MAUS I: MY FATHER BLEEDS HISTORY by Art Spiegelman (graphic novel / comic book, 1993, 159 pages)

MAUS I: MY FATHER BLEEDS HISTORY is, I think, the only comic book ever to win the Pulitzer Prize. The Pulitzer committee created a special category for this book, because, though the book is a graphic novel, in truth it is virtually impossible to categorize. Jules Feiffer says that Maus is “at one and the same time a novel, a documentary, a memoir, and a comic book”.
And the book is not only the history of a survivor of the Holocaust, but also a candid examination of the relationship between the author and his father.
MAUS I tells the true story of the author’s father’s (Vladek Spiegelman’s) time in Nazi-occupied Poland and culminates in Vladek’s arrival at Auschwitz; and the book uses the framing device of the father’s telling his grown son the story decades after the events happened.
All characters in this book are represented as anthropomorphic animals: For example, Jews are represented by mice, Germans by cats, and Poles by pigs.
Because this is a graphic novel, quotes alone do not do justice to the book, but I will include one anyway. Please note that Vladek Spiegelman speaks English as a second language, and fortunately the author does not correct his father’s incorrect grammar.

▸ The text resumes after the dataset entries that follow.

Surrogate-model predictions

surrogate r2SCAN+rVV10 gives a film of perovskite Ti₃AlC(111) on fcc Pd(100) a work of separation of 5.3 J/m².

surrogate r2SCAN+rVV10 gives a film of cubic SrCl₂(111) on hexagonal ZnS(0001)A a work of separation of 0.48 J/m².

surrogate r2SCAN+rVV10 predicts that a film of cubic MgPd(100) on cubic Ba₂MgWO₆(100) (remark: this method failed a lab check: work of separation) has a work of separation of 1.28 J/m².

surrogate r2SCAN+rVV10 predicts that a film of tetragonal BaO₂(001) on tetragonal Ba₄As₂O(001) has a work of separation of 0.66 J/m².

surrogate r2SCAN+rVV10 gives a film of tetragonal InGaAs₂(100) [zincblende (110)] on tetragonal Rb₂CaH₄(001) a work of separation of 0.28 J/m².

surrogate r2SCAN+rVV10 gives a film of orthorhombic AlGaN₂(010) [wurtzite (10-10)] on trigonal Cs₂PtC₂(11-20) a work of separation of 0.82 J/m².

surrogate r2SCAN+rVV10 gives a film of tetragonal Nb₃Si(100) on orthorhombic TiSi(210) a work of separation of 3.59 J/m².

surrogate r2SCAN+rVV10 predicts that a film of hexagonal SrPd₅(11-21) on monoclinic ZnV₂O₆(001) (remark: this method failed a lab check: work of separation) has a work of separation of 1.23 J/m².

surrogate r2SCAN+rVV10 predicts that a film of fcc Co(111) on rhombohedral KNdTe₂(10-11) (remark: this method failed a lab check: work of separation) has a work of separation of 1.01 J/m².

surrogate r2SCAN+rVV10 predicts that a film of tetragonal ZnSnAs₂(100) on orthorhombic CaZrO₃(010) has a work of separation of 1.13 J/m².

surrogate r2SCAN+rVV10 gives Pm-3m Ti3AlN(111) on P4/mmm TiAlN2(001) [rock salt (100)] a work of separation of 2.97 J/m².

surrogate r2SCAN+rVV10 gives a film of tetragonal ZnSnP₂(100) on cubic PbTiO₃(110) a work of separation of 1.05 J/m².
These calculated values have been blurred a little, so none is exact.

We report the approximate DFT (r2SCAN) trap level Et − Ev (0/1+) for the N_As-Hᵢ complex in gallium arsenide as about 0.88 eV.
We report the approximate hybrid DFT (HSE06) Eb for neutral pair from neutral constituents (energy cost of separating the pair) for the C_N-Mg_B complex in h-boron nitride (P6₃/mmc, No. 194) as about 1.64 eV.
In this work, the ΔE (substituting for Ge in Ge atomic layer 3, relative to the main interface site) for In substituting for Ge or Si at the interface between Si₀.₅Ge₀.₅ and the Ge(001) substrate (1.55 × 10¹⁴ atoms per square centimeter) (remark: the alloy is an ordered stand-in) at the approximate DFT (r2SCAN) level is -0.02 eV.
Approximate hybrid DFT (HSE06) predicts the Eb for EF at the VBM (energy cost of separating the pair) for the P_Se-Hᵢ complex in 2H-tungsten diselenide (P6₃/mmc, No. 194) to be about 1.36 eV.
Modelling Mo Σ11(113) GB + S_i (site 1) + C_i (site 3) with approximate DFT (r2SCAN), one finds that the segregation energy per defect is about -2.06 eV.
Based on approximate r2SCAN with HSE06 band edges, the ΦBp for a Hf₅Sn₃ contact on Cd₂SeTe(001) (remark: this method failed its lab check) is estimated at about 0.8 eV.
The short answer is that the approximate hybrid DFT (HSE06) trap depth Ec − Et (4+/5+) for C on O's site next to interstitial F in monoclinic HfO2 (P21/c) (remark: C_O–F_i(+5) can rearrange into a lower defect; C_O–F_i(+5) may not be converged; C_O–F_i(+4) can rearrange into a lower defect; C_O–F_i can rearrange into a lower defect) is about 4.61 eV.
Within approximate HSE06 (Ansatz, on a learned potential's structure, coarse mesh), the segregation energy per defect for a Σ9(114) grain boundary in W with B in hole 1 comes to -4.21 eV.
The approximate DFT (r2SCAN) functional places the metastable trap level Et − Ev (3−/2−) for Al on Hf's site next to Ca on Hf's site in monoclinic HfO2 (P21/c) at about 0.86 eV.
In this work, the E(Al site, 2nd AlN atomic layer) − E(main interface site) for substitutional Mg on the Al or Ga site at the AlN/GaN(0001) heterointerface (2.85 × 10¹⁴ atoms per square centimeter) at the approximate DFT (r2SCAN) level is -0.01 eV.
We report the approximate DFT (r2SCAN) lowest energy found at a separation of 3.73 Å relative to the nearest-neighbor pair (charge state 0) for C on N's site next to Ge on Ga's site in wurtzite GaN (P63mc) as 0.36 eV.
Approximate hybrid DFT (HSE06) interfacial segregation energy (Si bulk reference) for Li as an interstitial at the interface of GaP on Si(001) (1.69×10¹⁴ per cm²): 0.05 eV.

This quote is the words of Vladek Spiegelman telling the story to his adult son:
Most they took were kids—some only 2 or 3 years [old]. Some kids were screaming and screaming. They couldn't stop. So the Germans swinged them by the legs against a wall…and they never anymore screamed.
I am not an avid reader of graphic novels, but I unequivocally place Maus I: My father bleeds history into the must-read category in terms of Holocaust literature.